In the end, it is not the years in your life that count. It is the life in your years.
The above quote, part of an e-mail that I received recently, has a bearing, albeit indirectly, on our Education Ministry, in the sense that it is not the number of departments under it but what they do that counts.
Though the Ministry of Human Resource Development, of which the Education Department is an appendage now, may gloat over India’s educational achievements and the Census Department may gloat over the rise in literacy, their claims are hollow.
Literacy
Right up to 1991, the Census of India treated only those in the 5+ age groups as “literates”. Suddenly, that is after four decennial Censuses since Independence, it woke up to the reality that children up to the age of 7 cannot be literate, and changed the age since the 1991 Census to 7+. And what is the Census definition of literacy? Reading and writing a simple sentence or statement.

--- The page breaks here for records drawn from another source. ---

O 0.482 0.504 15.188
Hf 2.446 5.493 15.523
Hf 7.935 2.189 15.635
O 9.678 3.606 15.699
O 1.219 8.818 15.685
O 6.181 8.414 15.87
O 3.636 3.862 15.973
O 3.861 9.761 16.063
Hf 4.922 0.629 16.153
O 5.906 2.591 16.278
O 9.267 6.521 16.274
Hf 7.17 6.822 16.433
O 3.364 7.172 16.357
Hf 8.083 10.054 16.453
O 9.125 0.81 16.615
O 0.88 2.407 16.672
O 5.721 5.364 16.721
O 10.077 9.391 16.876
Hf 9.41 4.726 17.31
Hf 2.286 8.534 17.347
Hf 0.078 0.707 17.399
O 1.747 5.037 17.377
O 8.043 3.218 17.51
O 6.244 10.708 17.471
O 3.67 1.151 17.633
Hf 2.587 3.097 17.63
O 7.875 8.362 17.758
O 1.554 10.409 17.87
Hf 6.242 3.971 17.996
O 0.695 7.475 18.12
O 7.669 5.606 18.241
O 4.414 3.397 18.581
Hf 9.927 8.592 18.743
O 10.626 4.448 18.824
O 8.495 10.37 18.814
O 1.514 1.636 19.003
O 10.095 1.548 19.05
Hf 6.586 9.673 19.092
O 3.16 9.008 19.221
Hf 1.253 5.795 19.339
O 5.872 7.821 19.344
Hf 2.934 0.145 19.354
O 2.136 3.859 19.646
O 3.225 6.159 19.585
O 9.13 7.132 19.866
O 4.971 10.721 19.902
Hf 0.264 2.903 20.135
O 6.163 4.446 20.084
Hf 7.189 6.384 20.175
O 10.555 9.846 20.179
Hf 8.957 0.584 20.4
Hf 4.096 3.682 20.526
Hf 4.085 7.613 20.458
O 7.219 1.779 20.565
O 0.589 7.327 20.647
O 3.659 1.702 20.838
O 7.205 10.243 21.033
O 0.322 4.867 21.231
O 9.545 2.518 21.322
O 8.449 5.117 21.275
O 1.934 10.763 21.251
Hf 5.646 0.771 21.504
O 5.54 6.612 21.499
Hf 0.911 9.048 21.643
Hf 7.466 3.473 21.794
Hf 9.944 6.491 21.779
O 7.854 7.585 21.931
O 1.054 2.402 22.028
O 3.206 4.705 22.023
O 2.868 8.004 21.999
O 5.399 2.847 22.137
O 9.42 0.099 22.343
O 10.079 8.495 22.57
O 4.3 10.939 22.727
Hf 2.539 1.03 22.81
Hf 8.078 9.533 22.817
Hf 1.34 4.413 23.043
O 6.52 4.746 23.204
Hf 10.13 1.861 23.255
O 0.69 6.456 23.256
Hf 6.589 6.77 23.351
O 6.844 0.271 23.513
O 8.204 2.709 23.502
O 6.183 8.793 23.536
Hf 4.513 4.369 23.617
O 1.27 9.115 23.68
O 3.03 2.784 23.817
O 9.221 6.258 23.834
Hf 2.722 7.289 23.924
O 10.73 3.675 23.998
O 4.647 6.395 23.975
O 0.819 0.841 24.053
O 2.52 5.245 24.533
Hf 5.13 10.27 24.505
Hf 10.531 7.823 24.57
O 8.58 8.908 24.688
O 3.647 8.847 24.846
O 3.142 0.331 24.866
H 0.87 1.046 25.03
O 9.404 1.036 25.049
H 10.429 10.373 25.096
Hf 7.49 1.718 25.153
In 9.395 4.783 25.344
O 6.998 6.512 25.408
O 4.988 3.89 25.517
O 5.508 1.125 25.561
O 1.389 7.594 25.578
Hf 1.967 9.858 25.601
O 10.793 9.734 25.748
In 3.559 2.22 25.876
O 7.871 3.562 26.156

A reaction's end (H2Hf40In52O158), relaxed in r2SCAN:
252
Lattice="11 0 0 0 11 0 0 0 26.2338" pbc="T T T"
O 10.888 9.467 0.098
O 9.54 7.099 0.231
Hf 7.723 8.092 0.247
Hf 5.609 5.418 0.34
O 5.862 9.441 0.259
O 0.037 4.572 0.391
In 1.836 5.71 0.521
O 3.924 6.407 0.54
In 9.879 0.277 0.633
O 1.087 0.802 0.597
O 7.753 0.866 0.744
O 2.744 3.665 0.997
O 2.834 9.625 1.171
In 5.745 0.313 1.393
In 0.787 2.93 1.45
In 4.378 8.243 1.431
O 3.789 1.242 1.605
O 6.494 7.136 1.653
O 8.666 9.287 1.691
O 9.921 2.01 1.907
In 10.727 8.305 1.934
In 7.927 2.863 2.059
O 5.603 4.557 2.127
O 1.507 7.202 2.072
In 2.137 0.133 2.478
O 6.109 1.979 2.648
In 4.191 3.037 2.708
O 1.008 4.717 2.919
O 8.262 4.717 3.045
O 0.209 10.173 3.096
O 5.629 10.126 3.23
O 1.385 1.935 3.312
O 4.275 7.452 3.413
In 7.501 9.159 3.362
In 6.488 5.913 3.476
In 10.159 5.315 3.647
In 2.365 6.406 3.782
O 10.045 7.436 3.771
In 10.295 1.409 3.927
O 8.254 1.976 4.097
O 3.504 4.485 4.182
O 7.172 7.548 4.519
O 2.69 10.535 4.519
In 6.341 0.924 4.578
O 4.351 1.972 4.66
In 1.577 3.584 4.687
O 10.432 3.393 4.791
In 4.24 9.016 4.855
O 7.899 10.417 4.954
In 0.801 9.568 5.06
O 2.244 8.017 5.273
O 6.417 4.981 5.43
In 8.301 3.553 5.527
O 1.265 5.569 5.571
O 10.716 0.451 5.707
O 9.227 5.465 5.692
In 8.965 7.495 5.679
In 4.799 3.688 5.826
In 3.209 0.843 6.151
O 6.693 2.357 6.23
O 5.103 10.658 6.171
O 1.842 2.533 6.46
O 10.37 8.876 6.487
O 4.617 7.887 6.646
In 8.995 10.532 6.679
In 10.756 4.917 7.036
In 2.62 6.708 6.991
O 4.175 5.172 7.239
In 6.018 6.314 7.157
O 7.58 7.874 7.201
O 9.626 3.078 7.431
In 0.326 1.568 7.541
O 4.216 2.312 7.477
O 1.882 10.867 7.612
In 6.006 1.341 7.891
In 5.723 9.304 7.887
O 1.571 5.006 8.138
O 7.405 10.741 8.088
O 10.086 6.462 8.301
O 10.123 0.087 8.409
In 2.966 3.589 8.545
O 7.281 5.126 8.593
O 1.703 7.682 8.577
In 0.374 9.254 8.589
O 4.703 10.925 9.019
In 8.271 7.147 9.097
O 5.936 7.615 9.119
In 8.689 3.47 9.338
O 1.504 2.144 9.365
In 2.659 0.323 9.606
O 6.624 2.36 9.616
In 0.709 6.057 9.716
O 9.561 8.845 9.698
O 10.451 4.346 9.951
In 8.62 10.789 10.001
O 4.04 4.175 10.186
In 6.031 4.468 10.18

Apart from the question of the reliability of the data so collected (as, more often than not, the Census enumerators themselves are only semi-literate, and what they collect in just one day is at best a hotchpotch), the Census does not take into account those who relapse into illiteracy after its one-day wonder once in ten years.
Granting that India is as literate as made out by the Census, the Census definition of literacy is a poor surrogate to what is used in the developed countries. I remember having read somewhere that in the U.S. the official or academic definition of literacy is at least completion of twelve years of formal education.
Education
If India’s definition of literacy itself is dubious and even spurious, what about the reliability of the claims on education?
On February 25-26 (when I did not interact with MS!), I was in Delhi participating in a national seminar on Primary Education and Teacher Training. I was not at all surprised when a participant, a very active activist in the spread of literacy and education said that though Kerala (the so-called “model State” of India), has a kind of laboratory situation for primary education, with school buildings, infrastructure, teachers, students, and everything else in place, when a student in Standard IV was asked to write Aana (elephant), he could not go beyond Aa!
If this is the quality of education imparted in the educationally most advanced State, how worse it could be in other States is only to be imagined.
It is generally believed that there has been an overall decline in the standards of education in terms of the quality of curriculum, teaching and learning, though there is certainly no benchmark against which any comparison can be made.
Though the National Policy of Education of the “Rajiv era” or if you wish, “Rajiv’s India” was expected to usher India into the 21st century as an “enlightened” society, that plan has gone awry.
Language Politics
The situation has been confounded by the linguistic jingoism in various States as a result of self-seeking politicians using language as yet another political instrument to exploit the gullible voters. The students have been its victims, have fallen between the stools without being proficient either in their mother tongue or in English, the now “global” language, and are almost hamstrung, as the absence of proficiency in English has hampered their social and spatial mobility.
Hindutva Politics
The situation has been further, and even irreparably, confounded by the ongoing Hindutva politics, with the NCERT tampering with the syllabi at various levels, and the UGC going a step further, all to please one or two Joshis, who wish to live in an imagined Vedic age, and since they cannot do so, they seem to get vicarious pleasure by using students as guinea-pigs and by their “text-book tyranny”.
The sloth in the education system is pervasive and not confined to the primary level. The energy that concerned academic and other discerning citizens have been wasting to drive sense into the Vedic maniacs could have ideally been spent better in the absence of such maniacs.
Self-earned credit
Despite all the hurdles which parents and students face, if some students still come out in flying colours, albeit mostly to contribute to the intellectual and productive wealth of developed countries, in particular the U.S. (I am referring to the brain-drain, despite the Education Department’s systematic attempts to “drain-brain”!), it is only the parents and the students who deserve credit and not the Education Department.
To conclude, India has a long way to go to enter the fast evolving “knowledge society”. That can happen only if it does not have Joshis and their ilk, with their imagined Vedic mindsets, in the helm of affairs, and leave education as a free-wheeling, autonomous institution, with strong secular, rational, scientific, multi-cultural strands. In such an education there should be little of the undesirable history teaching; for, India is now learning the hard way, to paraphrase what Shakespeare said, the telling of history is sometimes full of sound and fury, signifying nothing; at those times it may not be the history itself that is problematic, but the telling of it.